Consider the following data:

X	2.3	1.8	2.2	1.2	1.6	2.6	1.4	1.1	1.2	1.6
Y	1.7	1.6	2.6	0.9	1.8	3.1	1.4	1.0	1.1	1.4

Use statistical software to fit a simple linear regression model with response variable, Y, and predictor variable, X (call this model 1). Then fit another simple linear regression model with response variable, log_e(Y), and predictor variable, log_e(X) (call this model 2). Use the fitted models to answer the following questions.

Model 2 with response variable, log_e(Y), and predictor variable, log_e(X), provides a more useful description of the association between Y and X than that of model 1 with response variable, Y, and predictor variable, X, because:

True or False? Comparing the magnitude of the regression standard error, s, in model 2 (0.1687) with that in model 1 (0.3292) tells us nothing about which model provides a more useful description of the association between Y and X.
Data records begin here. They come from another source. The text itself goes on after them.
Approximate values from a learned model for possibly hypothetical materials (not first-principles results)

With ML-DFT-HSE06, we obtain for In on the S site in indium sulphide (Pbcn) (remark: further charges may be stable) a (+/0) level relative to the valence band maximum of 1.64 eV.
Calculations on a Cl atom occupying a S lattice site in KNdS2 (R-3m) with ML-DFT-HSE06 (remark: further charges may be stable; 4f levels left out) yield a (+/0) level relative to the valence band maximum of 3.08 eV.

| formula | space group | system | theory | remark | result |
|---|---|---|---|---|---|
| Ba₀.₅Pb₀.₅HfO₃/LaScO₃ heterojunction, strained to SrHfO₃ (001) | - | - | an ML model of a dielectric-dependent hybrid + spin-orbit coupling | this method failed a lab check | barrier height for electrons going from Ba₀.₅Pb₀.₅HfO₃ to LaScO₃ 1.46 eV |
| YScS₃ | Cmcm | (111) surface | ML-r2SCAN+rVV10 | - | ionization energy 6.11 eV |
| In7V4Se14 | P3 | - | ML-r2SCAN | - | estimated E_gap 0.00 eV |
| CaHg₃Zn₄Al₄As₄S₈ | R3m | - | ML-r2SCAN | - | formation energy from the elements -0.83 eV/atom |
| YSn2Pb | P4/mmm | (111) surface | ML-r2SCAN | - | electron work function 3.90 eV |
| Cu₂As/Ge(110) contact | - | - | ML-r2SCAN with HSE06 band edges | this method failed a lab check | Schottky barrier height for electrons 0.57 eV |
| Rh₃Te₂/InAlP₂(001) contact | - | - | ML-r2SCAN | - | interfacial energy γ 0.27 J m-2 |
| HfBe₃GeO₇ | P1̄ | - | ML-r2SCAN | - | total (electronic + ionic) dielectric constant 11.8 |
| Mg₂ZrRh | I4/mmm | - | ML-r2SCAN | - | ω_p 3.67 eV |
| La3CoSiS7 | P63 | - | ML-r2SCAN | - | total (electronic + ionic) dielectric constant 16.8 |
| LaAl4Si3 | R-3m | neutral Al vacancy, Al-rich | ML-r2SCAN | - | E_form 0.48 eV |
| S₁₅Se₈₅ glass | - | - | ML-r2SCAN+D3 | a learned potential made the glass | formation energy per atom (ΔE_f) 0.08 eV/atom |
| Cs₃B₆H₁₂Se₄Cl | P6₃mc | - | ML-r2SCAN | - | formation energy from the elements -0.55 eV/atom |
| Rh | Fm-3m | dilute Cr solute | ML-r2SCAN | - | E_sol relative to the pure solute element -0.57 eV |
| Zn₄Si₃GeO₁₂ | P1̄ | - | ML-r2SCAN | - | average linear thermal expansivity at T = 300 K 4.4 ppm/°C |
| Ge₁₇S₂₆Se₅₇ glass | - | - | ML-r2SCAN+D3 | a learned potential made the glass | formation energy per atom (ΔE_f) -0.07 eV/atom |
| Pm-3m K3OI(100) on Pca21 HfO2(110) | - | - | ML-r2SCAN+rVV10 | this method failed a lab check | work of separation 1.91 J m-2 |
| β-Al1.5In0.25Ga0.25O3/β-Al0.25In0.5Ga1.25O3 on β-Al0.5In0.5GaO3(001) | - | - | an ML model of a dielectric-dependent hybrid + spin-orbit coupling | this method failed a lab check | barrier height for holes going from β-Al₁.₅In₀.₂₅Ga₀.₂₅O₃ to β-Al₀.₂₅In₀.₅Ga₁.₂₅O₃ -0.39 eV |
| Ca₁₂Mg₁₈Be₅Cu₃₀ | P6₃/mmc | - | ML-r2SCAN | without LO-TO splitting | top zone-centre optical mode 419 cm-1 |
| SmPd₂As₂ | I4/mmm | - | ML-r2SCAN | - | formation energy from the elements -0.92 eV/atom |
| TlHgCd4O(OH)6F5 | Pm | (20-1) surface | ML-r2SCAN+rVV10 | - | E_surf 0.68 J m-2 |
| Mg₅FeB₆ | Immm | - | ML-r2SCAN | - | bulk modulus B 101 GPa |
| TeOS | P4/nmm | - | ML-HSE06 | - | estimated E_gap 0.99 eV |
| YFe₂ReP₃ | I4/mmm | - | ML-r2SCAN+rVV10 | - | modulus of elasticity in shear 91 GPa |
| Tl₂Sc₂PaSe₆ | C2/m | (201) surface, from the bulk band edges | ML-HSE06 | - | ionization energy 4.81 eV |
| NiSb on diamond(001) | - | - | ML-r2SCAN with HSE06 band edges | this method failed a lab check | Schottky barrier height for electrons 4.48 eV |
| YHoO3 | Ibca | - | ML-PBE0 | without LO-TO splitting | top zone-centre optical mode 602 cm-1 |
| PbZr₀.₂₅Ti₀.₇₅O₃/Ba₀.₅Pb₀.₅Hf₀.₂₅Ge₀.₇₅O₃ heterojunction, strained to SrSnO₃ (001) | - | - | an ML model of a dielectric-dependent hybrid + spin-orbit coupling | this method failed a lab check | barrier height for holes going from PbZr₀.₂₅Ti₀.₇₅O₃ to Ba₀.₅Pb₀.₅Hf₀.₂₅Ge₀.₇₅O₃ 0.54 eV |
| La₀.₃₄Si₀.₂₅Te₀.₂₂Sr₀.₁₉O₁.₆₄ glass | - | - | ML-r2SCAN with HSE06's shift | a learned potential made the glass; this method failed a lab check | estimated Tauc band gap 4.23 eV |
| La₉Mg₁₀Al₂Zn₂ | R3̄m | - | ML-r2SCAN | - | modulus of elasticity in shear 23.5 GPa |
| CaMg₆ZnNiPt₂ | I4/mmm | - | ML-r2SCAN | - | formation energy from the elements -0.47 eV/atom |
| Ba₂OTe(001) [P4/nmm] with a C(0001) [P6₃/mmc] overlayer | - | - | ML-r2SCAN+rVV10 | this method failed a lab check | work of separation 0.32 J m-2 |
Task: estimate the ML-r²SCAN result for AgPdF6 (P-1, triclinic).
Answer: widest phonon gap 81 cm-1

Q: What does ML-r²SCAN give for Ag2ZnGeS4 (I-42m)?
A: The widest phonon gap is 42 cm-1.

Q: What does ML-r²SCAN give for BaCa2O3 (Cc, monoclinic)?
A: The widest phonon gap is 3 cm-1.

Q: What does ML-r2SCAN+rVV10 give for Rb6Mg4Be3Ge3Te16 (C2/c, monoclinic)?
A: The widest phonon gap is 122 cm-1.

Q: What does ML-r2SCAN+rVV10 give for K2SnAs2O6 (P-3, trigonal)?
A: The widest phonon gap is 152 cm-1.

Task: estimate the ML-r²SCAN result for Y3InS6 (Cmc21).
Answer: widest phonon gap 11 cm-1

Task: estimate the ML-r²SCAN result for LaSi (lanthanum monosilicide) (Cmcm, orthorhombic).
Answer: widest phonon gap 40 cm-1

Task: estimate the ML-r2SCAN+U result for CsCa5Cu3Ni3O10 (I-4, tetragonal).
Answer: widest phonon gap 45 cm-1

Task: estimate the ML-r²SCAN result for SmSeF (P4/nmm, tetragonal).
Answer: widest phonon gap 8 cm-1

Task: estimate the ML-r²SCAN result for SrAlF5 (C2/c).
Answer: widest phonon gap 25 cm-1

Q: What does ML-r2SCAN+U give for Mg6HgO8 (Iba2, orthorhombic)?
A: The widest phonon gap is 0 cm-1.

Task: estimate the ML-r2SCAN+U result for Mg2VO4 (C2/m, monoclinic).
Answer: widest phonon gap 0 cm-1

Q: What does ML-r²SCAN give for AlAgTeSe (Cc)?
A: The widest phonon gap is 86 cm-1.

Q: What does ML-r2SCAN+rVV10 give for Ba3LaInS6 (R-3c, rhombohedral)?
A: The widest phonon gap is 6 cm-1.

Q: What does ML-r²SCAN give for GeSe2O6 (R3m, rhombohedral)?
A: The widest phonon gap is 89 cm-1.

Q: What does ML-r2SCAN+U give for PbVOF4 (Fdd2)?
A: The widest phonon gap is 269 cm-1.

Task: estimate the ML-r²SCAN result for Mn45Ag9Ge2Rh8 (I-4m2).
Answer: widest phonon gap 3 cm-1

Task: estimate the ML-r²SCAN result for Zn13Te3 (Fd-3m, cubic).
Answer: widest phonon gap 5 cm-1

Task: estimate the ML-r²SCAN result for Mg3GeO5 (P21, monoclinic).
Answer: widest phonon gap 36 cm-1

Task: estimate the ML-r2SCAN+rVV10 result for Ni3As2Se8 (P-3m1).
Answer: widest phonon gap 25 cm-1

Task: estimate the ML-r2SCAN+rVV10 result for Ba2AuN (Cmm2, orthorhombic).
Answer: widest phonon gap 47 cm-1

Q: What does ML-r²SCAN give for Na6Nb5MoOF35 (P1, triclinic)?
A: The widest phonon gap is 119 cm-1.

Q: What does ML-r2SCAN+rVV10 give for Cs3Y2BiSe6 (C2/m)?
A: The widest phonon gap is 3 cm-1.

Q: What does ML-r²SCAN give for Y2BaS4 (Fd-3m, cubic)?
A: The widest phonon gap is 13 cm-1.

Task: estimate the ML-r2SCAN+rVV10 result for SbSI (antimony sulfoiodide) (Pnma, orthorhombic).
Answer: widest phonon gap 33 cm-1

Q: What does ML-r²SCAN give for CuTh2S4 (Fd-3m, cubic)?
A: The widest phonon gap is 33 cm-1.

Q: What does ML-r2SCAN+U give for Mn2FeWO6 (P1, triclinic)?
A: The widest phonon gap is 40 cm-1.

Q: What does ML-r²SCAN give for Mn3PdSc (Pm-3m, cubic)?
A: The widest phonon gap is 2 cm-1.

Task: estimate the ML-r²SCAN result for ZnBeS2 (Cm).
Answer: widest phonon gap 67 cm-1

Task: estimate the ML-r2SCAN+rVV10 result for Tl2O2 (P-62m, hexagonal).
Answer: widest phonon gap 22 cm-1

Task: estimate the ML-r²SCAN result for YRuAl2 (Cmcm, orthorhombic).
Answer: widest phonon gap 22 cm-1

Q: What does ML-r2SCAN+U give for GaCrW2O8 (Cc, monoclinic)?
A: The widest phonon gap is 12 cm-1.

Output of a DFT surrogate for possibly hypothetical materials (not simulated directly):

When amorphous Si0.5Sc0.3Nb0.2OxNy (N/(N+O) = 0.23) is calculated with ML-DFT-r2SCAN (remark: a learned potential made the glass), the ΔE_form is -2.62 eV atom⁻¹.
When CaSc3Cu8(01-11) (space group #156) is calculated with ML-DFT-r2SCAN, the work function Φ is 3.34 eV.
When Mg5Pd2In5 (space group #12) is calculated with ML-DFT-r2SCAN, the Drude plasma energy ħΩ_p is 5.79 eV.
When amorphous Ti36Al35Ta17Si12 oxide is calculated with ML-DFT-r2SCAN (remark: a learned potential made the glass), the ΔE_form is -2.99 eV atom⁻¹.
When LiMg2Cd2In5S12 (space group #156) is calculated with ML-r2SCAN+rVV10, the estimated E_gap is 1.02 eV.
When Mo_As in MgAs2O6 (space group #162) is calculated with ML-DD-RSH-CAM (remark: further charges may be stable), the (0/-) charge transition level above the VBM is 5.38 eV.
We ran ML-r2SCAN+rVV10 on the 1L bismuth telluride/zirconium carbide (100) interface and found that its unrelaxed W_sep is 0.51 J/m2.
We ran ML-DFT-r2SCAN on SrLa2Cu6(20-21) (space group #191) and found that its work function Φ is 3.01 eV.
When SrTi3Fe4Ge3O19 (space group #188) is calculated with ML-DFT-r2SCAN, the m_h* is 6.0 m0.
We ran ML-DFT-r2SCAN on W2Ni3Si Laves phase and found that its intrinsic resistivity at 300 K is 48 μΩ cm.
We ran ML-PBEsol+U on Zr3V3PbO14 (space group I41md) (remark: without LO-TO splitting) and found that its ω_max(Γ) is 888 cm^-1.
We ran ML-r2SCAN+U on Sr3HfV2O9(221) (space group #5) (from the bulk band edges) and found that its VBM depth below vacuum is 4.97 eV.
When EuCaAsF (space group #3) is calculated with ML-DFT-r2SCAN, the electron effective mass m* is 0.56 m0.
When vanadium aluminum carbide (0001) (P63/mmc)/boron subarsenide (0001) (R-3m) is calculated with ML-r2SCAN+rVV10 (remark: this method failed a lab check), the work of separation is 5.06 J/m2.
When amorphous Zn65W29Te6 oxide is calculated with ML-r2SCAN with HSE06's shift (remark: a learned potential made the glass; this method failed a lab check), the estimated E_g (Tauc) is 3.91 eV.
We ran ML-HSE06+D3 on C15H17NO2 (space group #11) and found that its estimated E_gap is 4.03 eV.
We ran ML-r2SCAN with HSE06 band edges on a Ta2AlC/silicon (001) Schottky contact, with segregated In (remark: this method failed a lab check) and found that its electron barrier height is 0.34 eV.
We ran ML-DFT-r2SCAN on YPtGe (space group #62) and found that its Drude plasma energy ħΩ_p is 4.06 eV.
We ran ML-HSE06 with spin–orbit coupling on the GaAs1−xPx (x = 0.625)/GaAs1−xPx (x = 0.3125) interface, (001) orientation, at the in-plane lattice constant of InP (remark: this method failed a lab check) and found that its hole barrier from GaAs0.375P0.625 into GaAs0.6875P0.3125 is -0.06 eV.
When gold (111) (Fm-3m)/aluminum (100) (Fm-3m), lattice match 2 is calculated with ML-r2SCAN+rVV10 (remark: this method failed a lab check), the work of separation is 2.79 J/m2.
When CaScC (space group #65) is calculated with ML-r2SCAN+rVV10, the Drude plasma energy ħΩ_p is 2.58 eV.
When amorphous SiO2-Ta2O5-La2O3 (26.1 mol% Ta2O5 and 4.6 mol% La2O3, balance SiO2) is calculated with an ML model of a learned potential, the ρ_mass is 4.45 g/cc.
When Fm-3m Pb(111) on Cmm2 V2MoO8(010) is calculated with ML-r2SCAN+rVV10 with HSE06 band edges (remark: this method failed a lab check), the electron barrier height is -0.03 eV.
We ran ML-DFT-r2SCAN on Cu8Sb (space group #139) and found that its bulk modulus is 142 GPa.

True or False? The fact that for model 2 the variation of the residuals remains constant as X increases, whereas for model 1 the variation of the residuals tends to increase as X increases, indicates that model 1 provides a more useful description of the association between Y and X than that of model 2.

True or false? The reason that model 2 is a linear regression model is because the logarithmic transformations to Y and X “cancel out.”

True or false? The natural logarithm transformation tends to "spread out" lower values and "pull in" higher values.